What this task involves: Reproduce the listing below word for word.

Input data:
{"compound": "UPtAl", "space_group": "P-62m", "measured": "ordered moment = 1.18 μB (for U, 2 K, polarised neutron diffraction in 9.6 T)", "method": "MS-B86bl", "mean density of states in a window of roughly ±0.4 eV centred on EF [states/eV per atom]": 1.676, "spin polarization near the Fermi level [%]": 66.42, "highest spin magnetic moment among all atomic sites [μ_B]": 1.913}
{"compound": "orthorhombic Ni₄Rh₂WNb", "space_group": "Cmmm", "method": "WC", "mean density of states in a window of roughly ±0.4 eV centred on EF [states/eV per atom]": 0.937}
{"compound": "Pt5SnSb", "space_group": "P4/mmm", "method": "HISS", "mean density of states in a window of roughly ±0.4 eV centred on EF [states/eV per atom]": 0.282}
{"compound": "tetragonal Ag₆Ba₂As₅", "space_group": "I4/mmm", "system": "neutral Ba vacancy, 26-atom cell", "method": "r²SCAN", "mean density of states in a window of roughly ±0.4 eV centred on EF [states/eV per atom]": 0.288}
{"compound": "tetragonal In₄AuNi", "space_group": "P4/mmm", "method": "HISS", "mean density of states in a window of roughly ±0.4 eV centred on EF [states/eV per atom]": 0.305}
{"compound": "γ-trititanium pentoxide", "system": "substitutional Si on the O site (site 1 of 3), 1 in 20", "method": "GFN1-xTB (tight binding)", "mean density of states in a window of roughly ±0.4 eV centred on EF [states/eV per atom]": 1.584}
{"compound": "cubic Laves phase Cr₂Ti", "system": "substitutional As on the Cr site, 1 in 16", "method": "r²SCAN+rVV10", "remark": "doubtful: the average over energy may be far from the value at the Fermi level itself, and can even change the other way", "mean density of states in a window of roughly ±0.4 eV centred on EF [states/eV per atom]": 0.703}
{"compound": "tetragonal InAu₁₂Pd₃", "space_group": "P4/mmm", "method": "MS1", "mean density of states in a window of roughly ±0.4 eV centred on EF [states/eV per atom]": 0.330}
Zn3PbSe4 [Pm-3m] by MACE-MPA-0 (machine-learned potential) => shear modulus (Hill average) 31.33 GPa, Young's modulus (Hill average) 80.56 GPa, highest zone-centre vibration of the computed cell 180.8 cm⁻¹, Poisson's ratio (Hill average) 0.285, longitudinal speed of sound in a polycrystal 3.942 km/s, transverse speed of sound in a polycrystal 2.160 km/s
HfSnS3Se [P-1], Cl substituting for S (site 1 of 3), 1 in 12 by HSE06+D3(BJ) (remark: doubtful: it includes the strain energy of another functional's geometry) => substitution energy 0.24 eV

Ni2FeO4 (space group Fd-3m) / r²SCAN / net magnetization 0.29 μ_B/atom
cubic ZrRh₂ (space group Fd3̄m) / r²SCAN / formation energy -0.64 eV/atom
monoclinic Ir₃Se₅I (space group Cm) / the learned potential PET-MAD, at its own relaxed structure and not DFT's / equilibrium volume predicted by a machine-learned interatomic potential 20.94 Å³ per atom / formation energy from a machine learning potential at its own optimized geometries -0.309 eV/atom / MLIP energy above competing phases (MLIP-relaxed structures) 69 meV atom⁻¹
cubic MgTa₃C₄ (space group Pm3̄m) / GGA-PBEsol / formation energy -0.37 eV/atom
defect chalcopyrite MnGa₂Se₄ / r2SCAN+rVV10 / maximum atomic magnetic moment μ_max 4.28 μB / Js 0.00 T; vs experiment: ordered moment = 4.8 μB (for Mn, neutron powder diffraction at 4.2 and 3 K)
NiFe3F8 (space group P-3m1) / r2SCAN+U / crystal density 4.45 g cm⁻³ / ΔE vs. competing phases 80 meV atom⁻¹
rhombohedral Nb₉B₂C₈ (space group R3̄m) / r²SCAN / net magnetization 0.00 μ_B/atom
Sr2MnFeO6 (space group C2/m) / r²SCAN / crystal density 5.37 g cm⁻³ / ΔE vs. competing phases 12 meV atom⁻¹ / cohesive energy 5.30 eV/atom
tetragonal OsGaAl₂ (space group P4₂/mnm) / GGA-PBE / net magnetization 0.00 μ_B/atom
hexagonal UOs (space group P6₃/mmc) / r²SCAN / maximum atomic magnetic moment μ_max 2.04 μB / Js 0.57 T / spin polarization ratio at the Fermi energy (absolute value) 49 % / energy advantage of parallel spin alignment over the best alternative arrangement 51 meV per magnetic atom
Ti3Al (space group P63/mmc) / r²SCAN / crystal density 4.28 g cm⁻³ / cohesive energy 4.71 eV/atom / density of states at the Fermi level 0.528 per eV per atom; vs experiment: density = 4.216 g/cm³ (X-ray density)
orthorhombic SrYbHf₂O₆ (space group Pmc2₁) / r²SCAN / calculated Eg 0.61 eV
tetragonal ZnAs₂ (space group I4₁22) / r2SCAN+rVV10 / formation energy -0.13 eV/atom; vs experiment: ZnAs2 (P21/c): formation enthalpy = -7.6 kcal/mol (298 K)
monoclinic Cu₂GaI₅ (space group C2) / HSE06+D3 / net magnetization 0.00 μ_B/atom
K2LaTa2O7 (space group I4/mmm) / r²SCAN / formation energy -3.00 eV/atom
cubic EuAl₂ (space group Fd3̄m) / r²SCAN / B0 61 GPa
NaBiMn2O6 (space group R-3) / r²SCAN / formation energy -1.83 eV/atom
cubic MgCo₇ (space group Im3̄m) / r²SCAN / formation energy 0.06 eV/atom
monoclinic SnPSe₃ (space group P2₁/c) / GGA-PBE / crystal density 4.71 g cm⁻³ / ΔE vs. competing phases -10 meV atom⁻¹ / cohesive energy 3.16 eV/atom; vs experiment: density = 5.056 g/cm³ (single crystal, calculated from X-ray cell)
tetragonal RhOCl₂ (space group P4₂/mcm) / r2SCAN+rVV10 / maximum spin polarization of the current over all directions 99 % / maximal altermagnetic spin-splitting energy 0.89 eV / average altermagnetic (AM) splitting of opposite-spin bands 0.182 eV / E(lowest non-altermagnetic order) − E(lowest altermagnetic order) 0.0 meV per magnetic atom
hexagonal ZrCu₂ (space group P6/mmm) / r²SCAN / formation energy -0.16 eV/atom
monoclinic NaFePd₂O₆ (space group C2/m), compare: mixture / PBE against the same mixture / PBE energy relative to the mixture of competing phases 16 meV atom⁻¹
monoclinic NaLu₂NF₄ (space group C2/c) / r²SCAN / formation energy -3.33 eV/atom
tetragonal MgV₂Se₄ (space group I4₁/amd) / r²SCAN / crystal density 4.68 g cm⁻³ / ΔE vs. competing phases 62 meV atom⁻¹ / cohesive energy 4.10 eV/atom
orthorhombic Co₂Ge (space group Pnma) / GGA-PBE / formation energy -0.13 eV/atom
KNa2Hg3Sb3 (space group P-62m) / HSEsol / formation energy -0.30 eV/atom
Sr2CrSbO6 (space group C2/m) / r²SCAN / formation energy -2.56 eV/atom
tetragonal RbLi₂CuS₂ (space group I4/mmm) / HSE / calculated Eg 3.82 eV
orthorhombic VNiB (space group Pnma) / r²SCAN / formation energy -0.58 eV/atom
hexagonal TlNiCl₃ (space group P6₃/mmc) / r2SCAN+rVV10 / volume 23.0 Å³ per atom
hexagonal ZrNbBe₂B₂ (space group P6₃/mmc) / r²SCAN / B0 203 GPa
schiavinatoite (NbBO₄) / r²SCAN / volume 8.9 Å³ per atom; vs experiment: volume = 8.81 Å³/atom (diffraction)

Answer area:
{"compound": "UPtAl", "space_group": "P-62m", "measured": "ordered moment = 1.18 μB (for U, 2 K, polarised neutron diffraction in 9.6 T)", "method": "MS-B86bl", "mean density of states in a window of roughly ±0.4 eV centred on EF [states/eV per atom]": 1.676, "spin polarization near the Fermi level [%]": 66.42, "highest spin magnetic moment among all atomic sites [μ_B]": 1.913}
{"compound": "orthorhombic Ni₄Rh₂WNb", "space_group": "Cmmm", "method": "WC", "mean density of states in a window of roughly ±0.4 eV centred on EF [states/eV per atom]": 0.937}
{"compound": "Pt5SnSb", "space_group": "P4/mmm", "method": "HISS", "mean density of states in a window of roughly ±0.4 eV centred on EF [states/eV per atom]": 0.282}
{"compound": "tetragonal Ag₆Ba₂As₅", "space_group": "I4/mmm", "system": "neutral Ba vacancy, 26-atom cell", "method": "r²SCAN", "mean density of states in a window of roughly ±0.4 eV centred on EF [states/eV per atom]": 0.288}
{"compound": "tetragonal In₄AuNi", "space_group": "P4/mmm", "method": "HISS", "mean density of states in a window of roughly ±0.4 eV centred on EF [states/eV per atom]": 0.305}
{"compound": "γ-trititanium pentoxide", "system": "substitutional Si on the O site (site 1 of 3), 1 in 20", "method": "GFN1-xTB (tight binding)", "mean density of states in a window of roughly ±0.4 eV centred on EF [states/eV per atom]": 1.584}
{"compound": "cubic Laves phase Cr₂Ti", "system": "substitutional As on the Cr site, 1 in 16", "method": "r²SCAN+rVV10", "remark": "doubtful: the average over energy may be far from the value at the Fermi level itself, and can even change the other way", "mean density of states in a window of roughly ±0.4 eV centred on EF [states/eV per atom]": 0.703}
{"compound": "tetragonal InAu₁₂Pd₃", "space_group": "P4/mmm", "method": "MS1", "mean density of states in a window of roughly ±0.4 eV centred on EF [states/eV per atom]": 0.330}
Zn3PbSe4 [Pm-3m] by MACE-MPA-0 (machine-learned potential) => shear modulus (Hill average) 31.33 GPa, Young's modulus (Hill average) 80.56 GPa, highest zone-centre vibration of the computed cell 180.8 cm⁻¹, Poisson's ratio (Hill average) 0.285, longitudinal speed of sound in a polycrystal 3.942 km/s, transverse speed of sound in a polycrystal 2.160 km/s
HfSnS3Se [P-1], Cl substituting for S (site 1 of 3), 1 in 12 by HSE06+D3(BJ) (remark: doubtful: it includes the strain energy of another functional's geometry) => substitution energy 0.24 eV

Ni2FeO4 (space group Fd-3m) / r²SCAN / net magnetization 0.29 μ_B/atom
cubic ZrRh₂ (space group Fd3̄m) / r²SCAN / formation energy -0.64 eV/atom
monoclinic Ir₃Se₅I (space group Cm) / the learned potential PET-MAD, at its own relaxed structure and not DFT's / equilibrium volume predicted by a machine-learned interatomic potential 20.94 Å³ per atom / formation energy from a machine learning potential at its own optimized geometries -0.309 eV/atom / MLIP energy above competing phases (MLIP-relaxed structures) 69 meV atom⁻¹
cubic MgTa₃C₄ (space group Pm3̄m) / GGA-PBEsol / formation energy -0.37 eV/atom
defect chalcopyrite MnGa₂Se₄ / r2SCAN+rVV10 / maximum atomic magnetic moment μ_max 4.28 μB / Js 0.00 T; vs experiment: ordered moment = 4.8 μB (for Mn, neutron powder diffraction at 4.2 and 3 K)
NiFe3F8 (space group P-3m1) / r2SCAN+U / crystal density 4.45 g cm⁻³ / ΔE vs. competing phases 80 meV atom⁻¹
rhombohedral Nb₉B₂C₈ (space group R3̄m) / r²SCAN / net magnetization 0.00 μ_B/atom
Sr2MnFeO6 (space group C2/m) / r²SCAN / crystal density 5.37 g cm⁻³ / ΔE vs. competing phases 12 meV atom⁻¹ / cohesive energy 5.30 eV/atom
tetragonal OsGaAl₂ (space group P4₂/mnm) / GGA-PBE / net magnetization 0.00 μ_B/atom
hexagonal UOs (space group P6₃/mmc) / r²SCAN / maximum atomic magnetic moment μ_max 2.04 μB / Js 0.57 T / spin polarization ratio at the Fermi energy (absolute value) 49 % / energy advantage of parallel spin alignment over the best alternative arrangement 51 meV per magnetic atom
Ti3Al (space group P63/mmc) / r²SCAN / crystal density 4.28 g cm⁻³ / cohesive energy 4.71 eV/atom / density of states at the Fermi level 0.528 per eV per atom; vs experiment: density = 4.216 g/cm³ (X-ray density)
orthorhombic SrYbHf₂O₆ (space group Pmc2₁) / r²SCAN / calculated Eg 0.61 eV
tetragonal ZnAs₂ (space group I4₁22) / r2SCAN+rVV10 / formation energy -0.13 eV/atom; vs experiment: ZnAs2 (P21/c): formation enthalpy = -7.6 kcal/mol (298 K)
monoclinic Cu₂GaI₅ (space group C2) / HSE06+D3 / net magnetization 0.00 μ_B/atom
K2LaTa2O7 (space group I4/mmm) / r²SCAN / formation energy -3.00 eV/atom
cubic EuAl₂ (space group Fd3̄m) / r²SCAN / B0 61 GPa
NaBiMn2O6 (space group R-3) / r²SCAN / formation energy -1.83 eV/atom
cubic MgCo₇ (space group Im3̄m) / r²SCAN / formation energy 0.06 eV/atom
monoclinic SnPSe₃ (space group P2₁/c) / GGA-PBE / crystal density 4.71 g cm⁻³ / ΔE vs. competing phases -10 meV atom⁻¹ / cohesive energy 3.16 eV/atom; vs experiment: density = 5.056 g/cm³ (single crystal, calculated from X-ray cell)
tetragonal RhOCl₂ (space group P4₂/mcm) / r2SCAN+rVV10 / maximum spin polarization of the current over all directions 99 % / maximal altermagnetic spin-splitting energy 0.89 eV / average altermagnetic (AM) splitting of opposite-spin bands 0.182 eV / E(lowest non-altermagnetic order) − E(lowest altermagnetic order) 0.0 meV per magnetic atom
hexagonal ZrCu₂ (space group P6/mmm) / r²SCAN / formation energy -0.16 eV/atom
monoclinic NaFePd₂O₆ (space group C2/m), compare: mixture / PBE against the same mixture / PBE energy relative to the mixture of competing phases 16 meV atom⁻¹
monoclinic NaLu₂NF₄ (space group C2/c) / r²SCAN / formation energy -3.33 eV/atom
tetragonal MgV₂Se₄ (space group I4₁/amd) / r²SCAN / crystal density 4.68 g cm⁻³ / ΔE vs. competing phases 62 meV atom⁻¹ / cohesive energy 4.10 eV/atom
orthorhombic Co₂Ge (space group Pnma) / GGA-PBE / formation energy -0.13 eV/atom
KNa2Hg3Sb3 (space group P-62m) / HSEsol / formation energy -0.30 eV/atom
Sr2CrSbO6 (space group C2/m) / r²SCAN / formation energy -2.56 eV/atom
tetragonal RbLi₂CuS₂ (space group I4/mmm) / HSE / calculated Eg 3.82 eV
orthorhombic VNiB (space group Pnma) / r²SCAN / formation energy -0.58 eV/atom
hexagonal TlNiCl₃ (space group P6₃/mmc) / r2SCAN+rVV10 / volume 23.0 Å³ per atom
hexagonal ZrNbBe₂B₂ (space group P6₃/mmc) / r²SCAN / B0 203 GPa
schiavinatoite (NbBO₄) / r²SCAN / volume 8.9 Å³ per atom; vs experiment: volume = 8.81 Å³/atom (diffraction)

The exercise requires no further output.